Look who's back at AHS

Too small for football and too short for basketball, young Bob Julian went out for the track team at his Fullerton, Calif. high school.

This athletic process of elimination led to Julian finding a love and passion for the sport that he has since coached at Ashland High for 30 years.

After three decades of coaching Grizzly track in multiple capacities, Julian, 62, called it quits and retired from coaching in 2001. However when the team had a coaching vacancy this season &

head track coach Ron Graham moved to Hawaii for a year and plans to return next season &

Julian decided he could give it one more year to try to revive what had recently been a slumping program.

"They would start with 60, 70 kids and wind up with 35," said Julian, who took over on an interim basis. "The kids weren't buying into the sport. I feel that we have to sell the sport. Make this sport attractive so kids will come in here."

The coach believes in a team mentality in a sport mostly based on individualism. He says a team connection makes for a better overall experience.

"Here you've got everybody doing different things," he said. "But it is a team sport in that sense. Kids can get into helping other kids out there and rooting for them. Getting that team concept, it just makes everybody rise to another level."

After a running career at Cal State Fullerton, Julian graduated from the University of Oregon. Although he was done competing, his passion continued. He had always admired his coaches in high school and college and he wanted to be in that position.

He says his life was changed by the sport he loves. He just wants to pass it on.

"They've gotten here and maybe they weren't successful in much of anything else and not even that good of students," Julian said. "But they find out here that they can be successful and feel good about themselves. It just builds up their whole opinions about themselves, their character, where they wanna go on and graduate and go on to careers."

There is just one criteria for competing on Julian's squad: a competitive spirit. He wants his team to enjoy competing and strive for greatness.

"We want to look forward to the big meets to compete with the big competition because it's going to bring you to a higher level," he said. "That's what we're looking for in kids and try to instill. Kids that are afraid to go after or obtain a higher level, they'll never reach a higher level. They'll never improve. Because every time there's another challenge, that fear is going to set in and they'll never try to reach for that challenge."

Julian's exit from coaching and math teaching in 2001 was a result of his own satisfaction. At peace with his accomplishments, he was reluctant to return this season.

"I've never felt like what I'd done wasn't finished," he said. "I never wanted to go back and do a little more. I felt like I had a good career there. I had the downs and the ups but overall, yes, I was really satisfied with what I had accomplished from point A to point B. That's why I did retire."

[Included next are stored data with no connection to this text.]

Crystal record: Ru2SbSi (Fm-3m)

Ru2SbSi was built from Ru2GeSi (Fm-3m; itself made from RuSi by substitution) by replacing Ge by Sb.

Method
Our DFT code relaxed the cell in PBEsol, with our DFT code's soft PAW datasets, plane waves to 420 eV, Gaussian smearing of 0.1 eV. A copy was also relaxed with the machine-learned potential MACE-MPA-0 and revPBE (GPAW).

Computing times, on virtual CPUs of a shared Intel Xeon (Granite Rapids) server
Method | k-points | One run
PBEsol (our DFT code) | 11×11×11 | 43 s on 1 CPU
revPBE (GPAW) | 11×11×11 | not given
MACE-MPA-0 | n/a | under 1 s on 1 CPU
One run is the wall time to compute the 4-atom cell from scratch, at fixed geometry with those k-points, plus any analysis of its bands, orbitals and charges, which differs between methods.

PBEsol: This metal's shear constants change too much with the k-mesh or smearing to give. The plasma energy is the unscreened one, from the bands' slopes on the Fermi surface, which was sampled on a fine grid of its own, and not on the k-mesh. It is not the plasmon's energy, which is shifted by transitions between bands. Among metals that have been measured, Drude fits to optical data mostly come within 10% of such values for simple and noble metals. They are up to about 40% lower for transition metals and their compounds, and lower still for strongly correlated ones. The spins were started parallel, and another order may lie lower.

Structure
The crystal is cubic (Fm-3m). Its primitive cell in extended XYZ format, in Å:
4
Lattice="0 3.0847 3.0847 3.0847 0 3.0847 3.0847 3.0847 0" pbc="T T T"
Si 0 0 0
Sb 3.085 3.085 3.085
Ru 1.542 1.542 1.542
Ru 4.627 4.627 4.627

Stability
At 0 K, PBEsol finds no imaginary vibration at the zone centre.

Properties
Method | Formation energy (eV/atom) | Spin moment per atom (μB) | Volume per atom (Å³) | Drude plasma energy (mean over directions), in eV
PBEsol | −0.120 | 0.03 | 14.68 | 6.42
MACE-MPA-0 | −0.141 | n/a | 14.82 | n/a
revPBE | −0.045 | 0.04 | 15.31 | n/a

It has no band gap in PBEsol, and the states at the Fermi level are mainly Ru d.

Since the initial retirement, Julian has spent his time directing and assisting with track meets in the region. A visit to last year's high school state meet gave him the itch to return to the Grizzlies when asked. He says he is exhausted and doesn't know how he used to coach while teaching math full time.

"I'm enjoying it and not regretting at all," he said. "But it's a lot of time. But I'm excited about it and I'm giving it everything I've got through the state meet."

He hopes Ashland can send 10 boys and 10 girls to the state meet this season and is shooting for a top-two finish in the conference standings. He has been impressed by the work ethic and attitude of the team, especially by the 15 seniors on the squad.

"Our seniors are truly showing some great leadership," he said. "I see nothing but positive. Usually you've got all these bad things you can say that happened in a meet. I can't name one. Every kid out there is putting out a great effort, having fun with it."

Like a politician, Julian won't shut the door on possibly coaching after this season. But he does feel strongly that this year will be his last. Instead of a storybook ending with trophies, Julian wants one of a revitalized, sustainable track and field program.

"I want to see us move up in the standings and I want to see us finish with the same amount of kids we're starting with," he said. "We've got 48 kids on the roster right now; we want to finish with 48 kids. That would be incredible to not have one kid quit this team throughout the season."